A choice-free cardinal equality

TL;DR

This paper proves a cardinal equality involving finite subsets without the axiom of choice and demonstrates the consistency of a strict increasing sequence of power set cardinalities for certain infinite cardinals.

Contribution

It establishes a choice-free proof of a cardinal equality and shows the consistency of a strict hierarchy of power set cardinalities under ZF.

Findings

Proved a cardinal equality without the axiom of choice.

Established the consistency of a strict increasing sequence of power set sizes.

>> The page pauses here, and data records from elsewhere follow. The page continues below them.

| Formula | Space group | Method | Result |
|---|---|---|---|
| Ag₂InGaTe₄ | I4̄2m | r²SCAN+rVV10 | mean phonon frequency 109 1/cm; ΘD from the first moment of the phonon DOS 209 K; widest gap in the phonon density of states 16 1/cm; ZPVE 20.3 meV per atom; constant-volume specific heat capacity at 298 K 0.213 kJ/(kg K) |
| bismuthinite (Bi2S3) | Pnma | r²SCAN+rVV10 | average vibrational frequency of the bismuth atoms 74 1/cm; average vibrational frequency of the sulfur atoms 212 1/cm |
| La₂AgBiS₅ | Pnma | DFT-r2SCAN | average vibrational frequency of the silver atoms 67 1/cm; average vibrational frequency of the lanthanum atoms 102 1/cm; average vibrational frequency of the bismuth atoms 80 1/cm; average vibrational frequency of the sulfur atoms 210 1/cm |
| CsFeS2 | Immm | r²SCAN+rVV10 | average vibrational frequency of the cesium atoms 55 1/cm; average vibrational frequency of the iron atoms 218 1/cm; average vibrational frequency of the sulfur atoms 223 1/cm |
| beta-HgS | F4̄3m | r²SCAN+rVV10 | average vibrational frequency of the mercury atoms 54 1/cm; average vibrational frequency of the sulfur atoms 239 1/cm |
| Sr₃MgPdO₆ | R3̄c | DFT-r2SCAN | average vibrational frequency of the strontium atoms 149 1/cm; average vibrational frequency of the magnesium atoms 299 1/cm; average vibrational frequency of the palladium atoms 273 1/cm; average vibrational frequency of the oxygen atoms 393 1/cm |
| Ag₂MnGaSe₄ | I4̄ | r²SCAN+rVV10 | average vibrational frequency of the silver atoms 81 1/cm; average vibrational frequency of the manganese atoms 176 1/cm; average vibrational frequency of the gallium atoms 167 1/cm; average vibrational frequency of the selenium atoms 145 1/cm |
| Tl₃NbSe₄ | I4̄3m | r²SCAN+rVV10 | average vibrational frequency of the thallium atoms 39 1/cm; average vibrational frequency of the niobium atoms 220 1/cm; average vibrational frequency of the selenium atoms 120 1/cm |
| SrV₄O₉ | P4/n | r²SCAN+U | average vibrational frequency of the strontium atoms 141 1/cm; average vibrational frequency of the vanadium atoms 359 1/cm; average vibrational frequency of the oxygen atoms 445 1/cm |
| half-Heusler ZrNiBi | - | DFT-r2SCAN | average vibrational frequency of the zirconium atoms 137 1/cm; average vibrational frequency of the nickel atoms 150 1/cm; average vibrational frequency of the bismuth atoms 98 1/cm |
| TeO₂ | Ima2 | DFT-r2SCAN | average vibrational frequency of the tellurium atoms 173 1/cm; average vibrational frequency of the oxygen atoms 392 1/cm |
| Ca₆InO₈ | Fm3̄m | DFT-r2SCAN | average vibrational frequency of the calcium atoms 221 1/cm; average vibrational frequency of the indium atoms 167 1/cm; average vibrational frequency of the oxygen atoms 350 1/cm |
| MnTa₂S₆ | C2/m | r²SCAN+rVV10 | average vibrational frequency of the manganese atoms 206 1/cm; average vibrational frequency of the tantalum atoms 140 1/cm; average vibrational frequency of the sulfur atoms 284 1/cm |
| rhombohedral CoZrF₆ | - | r²SCAN+U | average vibrational frequency of the cobalt atoms 222 1/cm; average vibrational frequency of the zirconium atoms 243 1/cm; average vibrational frequency of the fluorine atoms 279 1/cm |
| Ni₇PdSi₈ | P1̄ | DFT-r2SCAN | average vibrational frequency of the nickel atoms 207 1/cm; average vibrational frequency of the palladium atoms 164 1/cm; average vibrational frequency of the silicon atoms 307 1/cm |
| Sr₃La(CN₂)₂F₅ | Cm | DFT-r2SCAN | average vibrational frequency of the strontium atoms 139 1/cm; average vibrational frequency of the lanthanum atoms 138 1/cm; average vibrational frequency of the carbon atoms 855 1/cm; average vibrational frequency of the nitrogen atoms 538 1/cm; average vibrational frequency of the fluorine atoms 261 1/cm |
| HfZr₃O₈ | P1 | DFT-r2SCAN | average vibrational frequency of the hafnium atoms 160 1/cm; average vibrational frequency of the zirconium atoms 228 1/cm; average vibrational frequency of the oxygen atoms 452 1/cm |
| Cu₂GaAlTe₄ | I4̄ | r²SCAN+rVV10 | average vibrational frequency of the copper atoms 128 1/cm; average vibrational frequency of the gallium atoms 163 1/cm; average vibrational frequency of the aluminum atoms 282 1/cm; average vibrational frequency of the tellurium atoms 119 1/cm |
| Sr₅Ir₃O₁₂ | P6̄2m | DFT-r2SCAN | mean phonon frequency 319 1/cm; ΘD from the first moment of the phonon DOS 612 K; widest gap in the phonon density of states 40 1/cm; ZPVE 59.3 meV per atom; constant-volume specific heat capacity at 298 K 0.331 kJ/(kg K) |
| Cu₂FeAlO₄ | P3̄m1 | r²SCAN+U | average vibrational frequency of the copper atoms 165 1/cm; average vibrational frequency of the iron atoms 255 1/cm; average vibrational frequency of the aluminum atoms 397 1/cm; average vibrational frequency of the oxygen atoms 493 1/cm |
| Li6Zr2O7 | C2/c | DFT-r2SCAN | average vibrational frequency of the lithium atoms 383 1/cm; average vibrational frequency of the zirconium atoms 233 1/cm; average vibrational frequency of the oxygen atoms 397 1/cm |
| La₂Ta₃O₈S₂ | Pnnm | DFT-r2SCAN | average vibrational frequency of the lanthanum atoms 128 1/cm; average vibrational frequency of the tantalum atoms 172 1/cm; average vibrational frequency of the oxygen atoms 438 1/cm; average vibrational frequency of the sulfur atoms 253 1/cm |
| Rb₄Mg₃H₁₀ | Cmce | DFT-r2SCAN | average vibrational frequency of the rubidium atoms 74 1/cm; average vibrational frequency of the magnesium atoms 244 1/cm; average vibrational frequency of the hydrogen atoms 831 1/cm |
| Pu₂Pd₂In | P4/mbm | DFT-r2SCAN | average vibrational frequency of the plutonium atoms 73 1/cm; average vibrational frequency of the palladium atoms 97 1/cm; average vibrational frequency of the indium atoms 91 1/cm |
| Tl3Ca2USe6 | C2/m | r²SCAN+rVV10 | average vibrational frequency of the thallium atoms 43 1/cm; average vibrational frequency of the calcium atoms 175 1/cm; average vibrational frequency of the uranium atoms 113 1/cm; average vibrational frequency of the selenium atoms 123 1/cm |
| Ca2ZnN2 | I4/mmm | DFT-r2SCAN | average vibrational frequency of the calcium atoms 215 1/cm; average vibrational frequency of the zinc atoms 186 1/cm; average vibrational frequency of the nitrogen atoms 425 1/cm |
| Sr2CrNbO6 | C2/m | r²SCAN+U | average vibrational frequency of the strontium atoms 127 1/cm; average vibrational frequency of the chromium atoms 325 1/cm; average vibrational frequency of the niobium atoms 268 1/cm; average vibrational frequency of the oxygen atoms 416 1/cm |
| MoRuP | Pnma | DFT-r2SCAN | average vibrational frequency of the molybdenum atoms 173 1/cm; average vibrational frequency of the ruthenium atoms 207 1/cm; average vibrational frequency of the phosphorus atoms 339 1/cm |
| Pd₂Si | Pnma | DFT-r2SCAN | average vibrational frequency of the palladium atoms 138 1/cm; average vibrational frequency of the silicon atoms 295 1/cm |
| TiAsTe | Immm | DFT-r2SCAN | average vibrational frequency of the titanium atoms 235 1/cm; average vibrational frequency of the arsenic atoms 162 1/cm; average vibrational frequency of the tellurium atoms 127 1/cm |
| Sr₂MnMoO₆ | I4/m | r²SCAN+U | average vibrational frequency of the strontium atoms 128 1/cm; average vibrational frequency of the manganese atoms 276 1/cm; average vibrational frequency of the molybdenum atoms 252 1/cm; average vibrational frequency of the oxygen atoms 386 1/cm |
| Zr₂TiPd₄Sb₄ | I4̄2m | DFT-r2SCAN | average vibrational frequency of the zirconium atoms 174 1/cm; average vibrational frequency of the titanium atoms 214 1/cm; average vibrational frequency of the palladium atoms 145 1/cm; average vibrational frequency of the antimony atoms 135 1/cm |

Demonstrated independence results related to cardinal exponentiation.

Abstract

For a cardinal $\mathfrak{a}$, let $\mathrm{fin}(\mathfrak{a})$ be the cardinality of the set of all finite subsets of a set which is of cardinality $\mathfrak{a}$. It is proved without the aid of the axiom of choice that for all infinite cardinals $\mathfrak{a}$ and all natural numbers $n$, \[ 2^{\mathrm{fin}(\mathfrak{a})^n}=2^{[\mathrm{fin}(\mathfrak{a})]^n}. \] On the other hand, it is proved that the following statement is consistent with $\mathsf{ZF}$: there exists an infinite cardinal $\mathfrak{a}$ such that \[ 2^{\mathrm{fin}(\mathfrak{a})}<2^{\mathrm{fin}(\mathfrak{a})^2}<2^{\mathrm{fin}(\mathfrak{a})^3}<\dots<2^{\mathrm{fin}(\mathrm{fin}(\mathfrak{a}))}. \]